If there is one idea that everyone across the political spectrum agrees upon, it is that having a more skilled workforce is a good thing. However, at present our tax system is very inconsistent in incentivising work-related training.
The existing rules
Consider these three scenarios:
1) The good employer
Gemma works at a reputable accountancy firm, who value their employees and wish to train them up for the benefit of both the employees and the firm. Gemma wishes to move into a specialist area and therefore wants to study for a new qualification. Her employer is happy to pay her course fees and reimburse her travel costs.
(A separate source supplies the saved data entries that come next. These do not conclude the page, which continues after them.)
It is well established that the ML-estimated band gap of CdBiS1.84Se0.16Br is 1.67 electron volts. It is well established that the ML-estimated band gap of trigonal EuCa2Sb1.85As0.15 [P-3m1] is 1.13 electron volts. It is well established that the ML-estimated band gap of Cu0.665Ga0.635Ge0.324Si0.036S2 is 2.22 electron volts. It is well established that the ML-estimated band gap of AsNiS3 is 1.58 electron volts. It is well established that the ML-estimated band gap of Ba0.61Sr0.39Si2 is 1.24 electron volts. It is well established that the ML-estimated band gap of Ge2Te3 is 1.03 electron volts. It is well established that the ML-estimated band gap of NaSe2Y is 2.65 electron volts. It is well established that the ML-estimated band gap of KYb(PS3)2 is 1.85 electron volts. It is well established that the ML-estimated band gap of Y1.75Er0.25Si2O7 is 6.45 electron volts. It is well established that the ML-estimated band gap of Fe0.6Sb3Ru0.4 is 0.09 electron volts. It is well established that the ML-estimated band gap of RbSm2AgTe4 [Cmcm] is 1.22 electron volts. It is well established that the ML-estimated band gap of Lu0.3Bi0.7Br3 is 2.09 electron volts. It is well established that the ML-estimated band gap of monoclinic B2C4N4Ni [P2_1/c] is 3.82 electron volts. It is well established that the ML-estimated band gap of Cu4Sn2.1Y4.9S16 is 1.45 electron volts. It is well established that the ML-estimated band gap of AsLiNiO7Zn3 is 3.85 electron volts. It is well established that the ML-estimated band gap of AgBaGeSe4 is 2.01 electron volts.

Predictions of a model fitted to DFT for possibly hypothetical materials:

Calculations on Ba substituting for Sr in PdSrS2 (P6mm) with ML-HSE06 hybrid DFT (remark: further charges may be stable) yield a (+1/0) thermodynamic transition level above the valence band edge of 0.02 eV.

With ML-r²SCAN with hybrid band edges, we obtain for amorphous PbxSi1−xO2 (x = 0.8)/4H-SiC (remark: a learned potential made the glass; this method failed a lab check) a conduction-band offset ΔEc (Pb0.8Si0.2O2 relative to 4H-SiC) of -0.41 eV.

ML estimates for possibly hypothetical materials (not simulated directly).

ML-r²SCAN run on La6Al8Ga8Pd3Rh3 [Immm] finished: phonon contribution to the Helmholtz free energy (T = 100 K) = 25.4 meV atom⁻¹
ML-r2SCAN+rVV10 run on Cu₂CdSnTeSe₃ [#8] finished: phonon contribution to the Helmholtz free energy (T = 100 K) = 16.3 meV atom⁻¹
ML-r2SCAN+rVV10 run on Mn₂CrAg₆ [#12] finished: phonon contribution to the Helmholtz free energy (T = 100 K) = 17.2 meV atom⁻¹
ML-r²SCAN run on Cu₂SiBi₆Te₅S₈ [#63] finished: phonon contribution to the Helmholtz free energy (T = 100 K) = 18.9 meV atom⁻¹
ML-r2SCAN+rVV10 run on La₂MgSiN₄ [#11] finished: phonon contribution to the Helmholtz free energy (T = 100 K) = 68.1 meV atom⁻¹
ML-r²SCAN run on Cu₄SnSi₂S₇ [#5] finished: phonon contribution to the Helmholtz free energy (T = 100 K) = 38.3 meV atom⁻¹
ML-r2SCAN+rVV10 run on TiH₃LiN₂O [#5] finished: phonon contribution to the Helmholtz free energy (T = 100 K) = 168.0 meV atom⁻¹
ML-r²SCAN run on Hf₃Pd₃C [#227] finished: phonon contribution to the Helmholtz free energy (T = 100 K) = 27.4 meV atom⁻¹
ML-r²SCAN run on Ba₂Pd₃O₈ [#166] finished: phonon contribution to the Helmholtz free energy (T = 100 K) = 62.5 meV atom⁻¹
ML-r²SCAN run on ZnMnFeS₄ [#74] finished: phonon contribution to the Helmholtz free energy (T = 100 K) = 36.1 meV atom⁻¹
ML-r²SCAN run on Li3Ca2Ti11Co6O36 [I41md] finished: phonon contribution to the Helmholtz free energy (T = 100 K) = 72.4 meV atom⁻¹
ML-r²SCAN run on Br4SiO4 [P-1] finished: phonon contribution to the Helmholtz free energy (T = 100 K) = 53.2 meV atom⁻¹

Formula	Symmetry	Case	Method	Remark	Result
K0.5Ag0.5NbO3/SrSn0.25Ti0.75O3 on GdScO3(001)	-	-	an ML model of a dielectric-dependent hybrid + spin-orbit coupling	this method failed a lab check	electron barrier from the first layer into the second 0.64 eV
Mg5Ag4Au	P4/mmm	-	ML-r²SCAN	-	bulk modulus 74 GPa
crystalline MoNbN2 deposited on ZrO2	-	-	ML-r²SCAN	a learned potential made the glass; this method failed a lab check	effective work function 3.71 eV
Nb(110) on SnO(001) (litharge structure)	-	-	ML-r²SCAN+rVV10 with HSE06 band edges	-	electron barrier -0.16 eV
K2PbSnSb2	P3m1	(01-13) surface, from the bulk band edges	ML-HSE	-	ionization potential 3.31 eV
monolayer SnSe on AuAl2(111)	-	-	ML-r²SCAN+rVV10	-	unrelaxed work of separation 1.16 J/m²
MgSc2Se4	Fd-3m	-	ML-r²SCAN+rVV10	-	mean lattice thermal conductivity with one isotope of each element at 300 K by the Boltzmann equation in r2SCAN 7.1 W/(m K)
SrPb3Br8	R-3m	-	ML-r²SCAN+rVV10	-	hole mass 1.59 m_e
amorphous Sb24In5Se71	-	-	ML-r²SCAN	a learned potential made the glass	static dielectric constant 22.2
Rh2TaAl	Fm-3m	-	ML-r²SCAN	-	formation energy -0.74 eV per atom
Sm5Ir2	C2/c	(001) face	ML-r²SCAN	-	work function 2.85 eV
Mg3Hg3Te4Se2	Cc	oxygen replacing tellurium (OTe)	ML-DD-RSH-CAM	further charges may be stable	transition level above valence band (+1/0) 0.11 eV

They receive tax relief on these expenses, and Gemma is not taxed on the cost.
2) The bad employer
Daniel works for a miserly accountancy firm. Like Gemma, he wishes to gain a new qualification but he must pay for it out of his own pocket. However, as he is not on a training contract he cannot claim tax relief for his costs.
3) The self-employed
Jordan is a self-employed accountant, and so pays for all his own training. He can get tax relief for his costs of continuous professional development. However, if he wants to join Gemma and Daniel in studying for a new qualification then tax relief for these costs is denied.
A new approach
As part of the Government’s 2018 Spring Statement, they have released a consultation on how to redress this imbalance. They are considering harmonising the tax treatment of work-related training, so that in all the above scenarios tax relief would be available. Although as a firm we of course fall into the first scenario, we would welcome this change as being both fair and good for the UK economy.